They are moving to Tennessee which is no more devoid of troubles than in Georgia.
Every day, it seems, we hear about even more troubles in this part of Georgia. It may be shootings and murders that seem to be daily occurrences somewhere in Metro Atlanta when it formerly was much more rare. Or fights between teens that formerly were settled with fists and now settled with gunfire — sending young people to prison in much greater numbers than before.
It’s political disputes in this country that some say will permanently divide us — the latest of which likely will divide this country into pro- and anti-abortion states.
What about rural and urban residents in states like Georgia? Will they ever agree on anything? They both claim the other side schemes to impose their values on each other when the governing policies that made this state and country great were built on compromise — virtually a curse word to many.

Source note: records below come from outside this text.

Relaxed point defects in AlSO4F (P-1)

Each is one defect in a periodic cell, named by the atoms that it adds and removes. Nearby atoms may have rearranged, and its site needn't be the most stable one. Unless it was free, the lattice is the bulk crystal's, which may come from another functional.

One O vacancy (Al12F12O47S12), relaxed in r2SCAN:
83
Lattice="-10.0581 0.5495 -0.0019 -3.4458 7.538 -6.0187 -3.7973 7.3122 -18.2345" pbc="T T T"
O -12.196 12.699 -21.972
O -7.078 12.504 -21.867
O -9.799 12.64 -21.941
O -14.747 12.977 -21.927
Al -8.432 13.604 -21.295
S -5.14 9.626 -19.728
S -10.167 9.924 -19.741
F -8.375 12.769 -19.725
F -13.408 13.02 -19.714
O -5.17 8.36 -18.958
O -10.195 8.668 -18.966
O -10.233 11.075 -18.832
O -15.268 11.314 -18.814
O -7.923 9.117 -17.599
O -12.968 9.406 -17.614
O -7.955 11.522 -17.464
O -13.01 11.809 -17.463
F -9.76 7.436 -16.719
S -7.983 10.265 -16.687
S -13.02 10.553 -16.697
F -4.673 7.161 -16.64
O -9.212 10.188 -15.877
O -14.238 10.452 -15.865
O -6.808 10.209 -15.811
O -11.833 10.492 -15.839
Al -9.899 6.491 -15.184
O -8.357 7.433 -14.572
O -5.947 7.44 -14.477
O -11.052 7.736 -14.491
S -7.203 7.376 -13.675
S -12.386 7.633 -13.747
F -10.5 10.49 -13.651
F -5.452 10.239 -13.624
O -7.238 6.119 -12.907
O -12.284 6.39 -12.879
O -7.256 8.523 -12.77
O -12.383 8.804 -12.786
Al -5.872 5.057 -12.156
Al -10.941 5.359 -12.181
Al -11.485 10.275 -12.156
Al -6.4 10.069 -12.104
O -4.987 6.605 -11.538
O -9.992 6.854 -11.508
O -5.032 9.01 -11.364
O -10.077 9.262 -11.395
F -6.813 4.911 -10.634
F -11.862 5.173 -10.635
S -5.06 7.74 -10.61
S -10.091 8.009 -10.616
O -6.305 7.638 -9.823
O -11.331 7.913 -9.818
O -3.9 7.681 -9.717
O -8.931 7.984 -9.715
Al -6.936 3.935 -9.123
Al -11.959 4.218 -9.127
Al -7.442 8.933 -9.067
Al -12.466 9.207 -9.075
O -10.509 5.223 -8.468
O -5.482 4.94 -8.426
O -3.074 4.953 -8.38
O -8.102 5.226 -8.398
S -4.299 4.858 -7.564
S -9.334 5.139 -7.592
F -7.541 7.961 -7.554
F -12.562 8.229 -7.557
O -4.332 3.583 -6.821
O -9.384 3.871 -6.844
O -9.382 6.275 -6.661
O -4.336 5.983 -6.615
Al -8.483 7.813 -6.029
O -7.152 4.321 -5.504
O -2.116 4.09 -5.434
O -7.112 6.724 -5.303
O -12.121 7.037 -5.28
F -3.9 2.373 -4.562
F -8.936 2.64 -4.566
S -7.197 5.443 -4.575
S -12.145 5.777 -4.518
O -2.508 2.358 -2.385
O -7.536 2.655 -2.394
O -5.125 2.704 -2.297
O -10.162 2.953 -2.291
Al -10.047 0.555 -0.009

Relaxed structures from a DFT study of gaseous MoCp2; name: bis(cyclopentadienyl)molybdenum

They can include metastable forms and fragments. An ion may have rearranged or come apart. Learned potentials proposed many of the starting structures.

The neutral form of MoCp2 (10 C, 10 H and 1 Mo atoms, triplet), relaxed in ωB97X-D3(BJ):
21
pbc="F F F"
Mo 0 0 -0.001
C -0.806 -1.915 -0.871
C -1.269 -1.8 0.487
C -0.124 -1.87 1.343
C 1.03 -2.028 0.53
C 0.62 -2.053 -0.832
H -1.429 -1.955 -1.763
H -2.307 -1.733 0.81
H -0.132 -1.815 2.432
H 2.058 -2.089 0.887
H 1.279 -2.168 -1.692
C -1.024 2.026 -0.547
C -0.636 2.048 0.821
C 0.79 1.914 0.882
C 1.274 1.805 -0.469
C 0.143 1.874 -1.343
H -2.046 2.086 -0.921
H -1.308 2.161 1.672
H 1.4 1.954 1.784
H 2.317 1.739 -0.776
H 0.168 1.82 -2.431

The cation of MoCp2 (10 C, 10 H and 1 Mo atoms, charge +1, quartet), relaxed in ωB97X-D3(BJ):
21
pbc="F F F"
Mo -0.005 0.009 0.005
C 0.205 1.217 -1.966
C -1 1.631 -1.326
C -1.877 0.509 -1.273
C -1.215 -0.598 -1.88
C 0.072 -0.16 -2.308
H 1.072 1.847 -2.169
H -1.217 2.633 -0.954
H -2.884 0.502 -0.852
H -1.626 -1.6 -2.006
H 0.819 -0.769 -2.819
C 0.525 0.583 2.191
C -0.348 -0.542 2.234
C 0.314 -1.638 1.608
C 1.598 -1.19 1.179
C 1.728 0.183 1.539
H 0.315 1.574 2.596
H -1.344 -0.564 2.678
H -0.086 -2.646 1.489
H 2.353 -1.795 0.675
H 2.6 0.813 1.358

The anion of MoCp2 (10 C, 10 H and 1 Mo atoms, charge -1, doublet), relaxed in ωB97X-D3(BJ):
21
pbc="F F F"
Mo 0 0 0
C -1.089 -1.866 -0.627
C -1.117 -1.777 0.81
C 0.241 -1.83 1.286
C 1.109 -1.952 0.143
C 0.287 -1.974 -1.039
H -1.959 -1.891 -1.284
H -2.012 -1.723 1.432
H 0.555 -1.826 2.331
H 2.194 -2.054 0.17
H 0.641 -2.097 -2.064
C -0.862 1.894 -0.855
C -0.888 1.983 0.583
C 0.471 1.929 1.056
C 1.336 1.807 -0.088
C 0.512 1.785 -1.269
H -1.729 1.946 -1.515
H -1.777 2.113 1.2
H 0.791 2.011 2.096
H 2.427 1.781 -0.067
H 0.869 1.74 -2.299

In my limited travels, I thought the rural-urban split was only a southern phenomenon until I saw a Confederate flag flying in rural Ohio. Their ancestors who fought to keep a nation together 160 years ago in places like Gettysburg are probably spinning in their graves.
This may be a flawed nation but I don’t think I could live anywhere else.
As far as I know, we still abide by the rule of law. Joe Biden, for better or worse, was legally elected president by this uniquely American system called the Electoral College. Many, obviously, did not like that he won but he was sworn into office with a Bible, not a gun.
I hate my daughter’s family is returning to a divided country politically but I believe it’s still the best country on earth.
Despite some very rare instances, those who march in the streets in protest in this country are not shot and killed.
Those who espouse views different from their country’s rulers don’t typically disappear and are found murdered as is typical in some other parts of the world.
We aren’t even scared that our neighbors to the north or south are about to invade us — at least with armies.
Yes, I’m very glad they’re coming back to this country even with all its warts and scars.